#### Supplied text:

Low-voltage operation is crucial for achieving high brightness QLEDs29. In parallel connection mode, the device exhibits higher current at the same applied voltage, enabling increased brightness at lower driving voltages. To further reduce the voltage, the transparent IZO electrode is surrounded by an Al wire as a peripheral auxiliary electrode, as shown in Fig. 3a, which helps to improve the conductivity of the electrode and thus reduces the voltage dissipation in the contact leads10. At the high current levels required for high brightness devices, there is significant Joule heat generation within the devices, which can lead to efficiency roll-off, accelerated aging, or even catastrophic failure30,31,32. To effectively mitigate the accumulation of Joule heat within the devices, thermal management techniques should be applied33. This involves replacing the glass substrate of the bottom and the top units with a high thermal conductivity substrate of Si and sapphire, respectively, as shown in Fig. 3a. Due to the improved heat dissipation, device with a Si substrate can operate at a high current up to 23.3 A cm-2, which is significantly higher than that of the device with a glass substrate, as shown in Fig. 3b. The extent of the heat accumulation in the device can be inferred from the redshift of the emission spectra of QLEDs. This is because elevated temperatures induce lattice expansion in materials, altering atomic interactions and increasing interatomic distances, thereby narrowing the bandgap and redshifting the emission spectra31,32. As shown in Fig. 3c, when the current is increased from 0.0002 to 10 A cm-2, the emission spectra of the glass substrate device are greatly redshifted and broadened, with the peak wavelength shifting from 631 to 646 nm and the full width at half maximum (FWHM) broadening from 23 to 33 nm. Thanks to the effective heat dissipation, the peak wavelengths of the Si substrate device are only slightly redshifted from 631 to 640 nm and the broadening of the FWHM is significantly alleviated, even at an exceptionally high current density of 36 A cm-2. The temperature changes of the QD layer can be estimated using the Varshni equation, which describes the variation of the material’s bandgap width with temperature32:

$${{\rm{E}}}_{{\rm{g}}}\left(T\right)={{\rm{E}}}_{{\rm{g}}0}-\frac{\alpha {T}^{2}}{\left(T+\beta \right)}$$
(1)

where Eg0 is the energy gap at 0 K; α is the temperature coefficient, and β is a parameter related to the Debye temperature of the material. The parameter variables can be referenced from ref. 32. The calculated temperature variations within the QD layer and the FWHM broadening for devices with different substrates are shown in Fig. S5a. With a Si substrate, the estimated temperature of the QD layer only rises to 418 K even at a high current of 36 A cm-2, thereby allowing the device to operate stably at high brightness.

Fig. 3: Tandem QLEDs operate in parallel mode.

#### Exercise directions:
Use the text on tandem QLEDs to give short answers to these:
1. What surrounds the transparent IZO electrode as a peripheral auxiliary electrode?
2. Up to what high current can the device with a Si substrate operate, according to the sentence that mentions Fig. 3b?
3. In the equation for the bandgap, what does α stand for?

#### Supplied data:
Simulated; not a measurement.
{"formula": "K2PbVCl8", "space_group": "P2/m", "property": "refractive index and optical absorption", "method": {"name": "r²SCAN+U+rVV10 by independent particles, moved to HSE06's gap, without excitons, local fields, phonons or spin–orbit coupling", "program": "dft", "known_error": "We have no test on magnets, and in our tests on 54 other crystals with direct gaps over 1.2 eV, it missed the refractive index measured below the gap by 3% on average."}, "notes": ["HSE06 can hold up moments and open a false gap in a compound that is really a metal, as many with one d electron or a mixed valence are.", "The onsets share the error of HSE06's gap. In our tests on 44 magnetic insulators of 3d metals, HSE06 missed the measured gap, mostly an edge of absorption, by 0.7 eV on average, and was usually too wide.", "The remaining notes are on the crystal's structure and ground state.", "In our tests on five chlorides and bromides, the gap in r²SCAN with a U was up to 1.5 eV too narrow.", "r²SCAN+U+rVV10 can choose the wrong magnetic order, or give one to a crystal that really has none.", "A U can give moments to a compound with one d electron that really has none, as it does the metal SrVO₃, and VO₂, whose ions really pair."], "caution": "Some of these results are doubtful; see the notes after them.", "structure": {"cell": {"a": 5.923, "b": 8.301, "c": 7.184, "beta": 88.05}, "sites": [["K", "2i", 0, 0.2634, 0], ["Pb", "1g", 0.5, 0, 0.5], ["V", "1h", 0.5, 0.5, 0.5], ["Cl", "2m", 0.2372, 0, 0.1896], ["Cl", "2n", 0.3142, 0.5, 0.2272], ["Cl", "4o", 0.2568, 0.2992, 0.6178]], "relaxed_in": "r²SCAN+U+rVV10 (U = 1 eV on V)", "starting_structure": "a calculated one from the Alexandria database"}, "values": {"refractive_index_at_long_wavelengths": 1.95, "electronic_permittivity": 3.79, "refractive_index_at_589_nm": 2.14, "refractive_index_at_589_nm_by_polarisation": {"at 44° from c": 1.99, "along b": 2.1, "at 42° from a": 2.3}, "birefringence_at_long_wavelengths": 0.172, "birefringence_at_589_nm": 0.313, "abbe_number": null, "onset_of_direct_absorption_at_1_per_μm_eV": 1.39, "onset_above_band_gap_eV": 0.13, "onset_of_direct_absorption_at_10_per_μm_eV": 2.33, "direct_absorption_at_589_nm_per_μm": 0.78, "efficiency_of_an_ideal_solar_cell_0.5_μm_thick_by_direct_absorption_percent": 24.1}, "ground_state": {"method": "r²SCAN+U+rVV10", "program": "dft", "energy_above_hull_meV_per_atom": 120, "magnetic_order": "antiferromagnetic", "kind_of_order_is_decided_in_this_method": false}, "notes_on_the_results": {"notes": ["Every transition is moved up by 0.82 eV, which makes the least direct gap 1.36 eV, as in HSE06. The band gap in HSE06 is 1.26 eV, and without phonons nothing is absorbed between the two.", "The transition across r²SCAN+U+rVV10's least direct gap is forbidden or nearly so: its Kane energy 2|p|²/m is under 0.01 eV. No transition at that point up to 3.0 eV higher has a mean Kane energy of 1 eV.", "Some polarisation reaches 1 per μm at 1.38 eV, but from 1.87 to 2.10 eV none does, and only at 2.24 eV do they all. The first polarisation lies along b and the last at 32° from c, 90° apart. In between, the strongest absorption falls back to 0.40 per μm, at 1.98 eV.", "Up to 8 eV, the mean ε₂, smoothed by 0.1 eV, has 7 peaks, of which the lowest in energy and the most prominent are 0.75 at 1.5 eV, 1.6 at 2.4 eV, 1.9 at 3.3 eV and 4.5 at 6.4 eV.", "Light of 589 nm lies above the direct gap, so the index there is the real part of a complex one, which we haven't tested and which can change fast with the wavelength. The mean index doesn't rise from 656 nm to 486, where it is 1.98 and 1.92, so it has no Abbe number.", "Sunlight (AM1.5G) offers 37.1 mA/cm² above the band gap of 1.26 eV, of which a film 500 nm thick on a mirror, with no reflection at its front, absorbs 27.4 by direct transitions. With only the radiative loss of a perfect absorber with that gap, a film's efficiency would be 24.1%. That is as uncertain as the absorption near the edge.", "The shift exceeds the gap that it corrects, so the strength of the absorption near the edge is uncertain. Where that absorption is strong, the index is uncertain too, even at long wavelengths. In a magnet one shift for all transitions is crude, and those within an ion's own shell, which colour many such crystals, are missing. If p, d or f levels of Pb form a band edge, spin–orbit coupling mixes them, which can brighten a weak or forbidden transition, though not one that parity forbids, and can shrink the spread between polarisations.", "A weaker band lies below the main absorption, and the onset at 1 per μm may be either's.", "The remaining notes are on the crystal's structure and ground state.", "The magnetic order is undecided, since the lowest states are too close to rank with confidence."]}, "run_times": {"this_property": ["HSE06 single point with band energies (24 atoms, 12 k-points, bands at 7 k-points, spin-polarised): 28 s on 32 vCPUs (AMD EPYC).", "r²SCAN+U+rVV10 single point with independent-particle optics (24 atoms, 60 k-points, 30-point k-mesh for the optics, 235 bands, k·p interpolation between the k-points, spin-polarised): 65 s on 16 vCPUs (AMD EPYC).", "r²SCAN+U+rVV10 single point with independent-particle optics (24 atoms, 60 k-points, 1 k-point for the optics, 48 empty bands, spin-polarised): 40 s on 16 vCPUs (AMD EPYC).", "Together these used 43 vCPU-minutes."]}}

#### Solved exercise:
1. An Al wire.
2. 23.3 A cm-2.
3. The temperature coefficient.